Malang (right) after lodging a police report against environmentalists in forest-clearing issues adjacent Mulu National Park.

MIRI: The controversy over the massive forest-clearing adjacent to Mulu National Park in northern Sarawak has taken a new twist.

A pastor of a local church in Miri has lodged a police report against non-governmental organisations and environmental activists for allegedly trespassing into Mulu and setting up human-blockades against an oil palm company.

Pastor Lian Malang is a native from the Kenyah ethnic group while the natives in Mulu are from the Penan, Berawan and Tering ethnicities.

Malang said he lodged the report on Saturday (March 23) against the NGOs because "they are allegedly causing trouble in the Mulu area".

Asked how he is linked to the dispute between the natives and the oil palm company, Malang said he "represents the community leaders of Mulu who want to see socio-economic development in the area".

"I lodged the report against the NGOs because they are allegedly stirring up trouble by instigating the protests against the plantation company.

"These NGOs do not represent the natives of Mulu.

"We community leaders represent the Mulu folk who want to see socio-economic development in Mulu that can benefit the people.

"The community leaders in Mulu held a meeting and we have made a decision not to allow any NGOs to enter Mulu without permission."

Asked which NGOs he believed are stirring up trouble in Mulu, Malang claimed it was the Bruno Manser Foundation.

"We community leaders want to stop them from entering Mulu again," he said on Sunday (March 24).
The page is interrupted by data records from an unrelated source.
Estimated by a model fitted to DFT

When a MoGe$_{2}$(001)/LaOS(201) junction is calculated with estimated r2SCAN+rVV10 (remark: this method failed a lab check: work of separation), the work of separation is 1.45 J/m².
When Fm-3m TaN(100) on R-3m B(01-12) is calculated with estimated r2SCAN+rVV10 (remark: this method failed a lab check: work of separation), the work of separation is 3.11 J/m².
We ran estimated r2SCAN+rVV10 on a MgSc$_{2}$S$_{4}$(110)/Na$_{3}$OCl(110) junction and found that its work of separation is 1.05 J/m².
We ran estimated r2SCAN+rVV10 on a TmIn$_{3}$(110)/CuSe$_{2}$(101) junction and found that its work of separation is 1.77 J/m².
When Fm-3m PtIn2(111) on Fm-3m SrF2(111) is calculated with estimated r2SCAN+rVV10 (remark: this method failed a lab check: work of separation), the work of separation is 0.36 J/m².
We ran estimated r2SCAN+rVV10 on P-3m1 Ta2C(01-11) on I4/mcm Ta5Si3(110) and found that its work of separation is 4.15 J/m².
When W(110)/rutile-type GeO$_{2}$(110) is calculated with estimated r2SCAN+rVV10 (remark: this method failed a lab check: a work of adhesion's change between two substrates), the work of separation is 2.13 J/m².
We ran estimated r2SCAN+rVV10 on a Ti$_{2}$AlC(0001)/Y$_{5}$Si$_{3}$(0001) junction and found that its work of separation is 3.13 J/m².
When a CoSi$_{2}$(110)/CuAl(10$\bar{1}$) junction is calculated with estimated r2SCAN+rVV10, the work of separation is 2.59 J/m².
When Pm-3m HoTl(110) on Cmc21 Si2N2O(110) is calculated with estimated r2SCAN+rVV10 (remark: this method failed a lab check: work of separation), the work of separation is 2.25 J/m².
We ran estimated r2SCAN+rVV10 on a CuSe$_{2}$(010)/Sr$_{3}$SiO(100) junction (remark: this method failed a lab check: work of separation) and found that its work of separation is 2.18 J/m².
When a LaCuO$_{2}$(01$\bar{1}$2)/BaNb$_{2}$O$_{6}$(001) junction is calculated with estimated r2SCAN+rVV10, the work of separation is 1.95 J/m².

On March 20, the Sarawak Forestry Department was told to suspend the logging permit issued to an oil palm giant to cut down the forests at the fringes of Mulu National Park.
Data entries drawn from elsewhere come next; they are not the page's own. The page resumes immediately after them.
Estimated by a model fitted to DFT

- P63/mmc Sm(0001) on P212121 BaGeO3(001): estimated r2SCAN+rVV10 (remark: this method failed a lab check: work of separation) work of separation 1.18 J/m²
Machine-learning estimates, not calculations

Task: estimate the ML-HSE result for a vanadium substitutional on carbon complexed with a carbon vacancy in 4H-SiC.
Answer: pair binding energy (vanadium_C[+] + V_C[2+] ⇌ (vanadium_C-V_C)[3+], positive = bound) 0.14 eV

Task: estimate the estimated HSE result for a rhenium substitutional on hafnium complexed with a silicon substitutional on zirconium (Re_Hf–Si_Zr) in ordered Hf0.5Zr0.5O2 (Pc) (an ordered alloy) (remark: shallow levels aren't counted).
Answer: double acceptor level (2-/-) above Ev 4.79 eV

Q: What does ML-estimated HSE give for La on In's site next to interstitial vanadium (V, which isn't a vacancy) in bixbyite In2O3 (Ia-3)?
A: The pair binding energy (La_In[0] + vanadium_i[+] ⇌ (La_In-vanadium_i)[+], positive = bound) is 0.21 eV.

Q: What does ML-estimated HSE give for Pd migration by the interstitial mechanism in SiO2 (P3221) (α-quartz, charge +2)?
A: The migration barrier is 0.52 eV.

The advice to suspend the logging came from Mulu state assemblyman Datuk Gerawat Gala.

Gala had told the Sarawak Forestry Department that the loggings at the Mulu fringes must stop for now due to the heated confrontations between groups of Penans, Berawans and Terings natives against the plantation company workers there.

Earlier last week, fresh confrontations erupted at the fringes of Mulu between the protesting natives and workers of the oil palm giant.

The Penans, Berawans and Terings forcefully stopped tractors and excavators of the oil palm plantation company from cutting down and extracting trees adjacent Mulu.

The protesting natives forcefully blocked the plantation workers from operating and also used big ropes to tie up the heavy machineries.

The flare-up started when the natives found out that the plantation workers had resumed cutting down trees at the forests next to Mulu and digging up the land. This was despite ongoing investigations into claims of trespassing by the loggers into native land there.

The protesting natives are being led by three leaders - Ukau Lupung who is a Penan and Willie Kajan and Dennis Along who are Berawans.

Kajan said thousands of trees had already been cut down by the plantation company to clear some 4,400 hectares of forests to set up an oil palm estate.

The protesting natives want the plantation workers to leave the Mulu vicinity and remove the heavy machineries immediately.

Mulu National Park is a world heritage site that is home to the largest cave systems on the planet.

Located 200km inland from Miri, Mulu is also home to many species of animals and plants found only in Sarawak.

The Mulu natives had erected human blockades against the plantation workers since last month.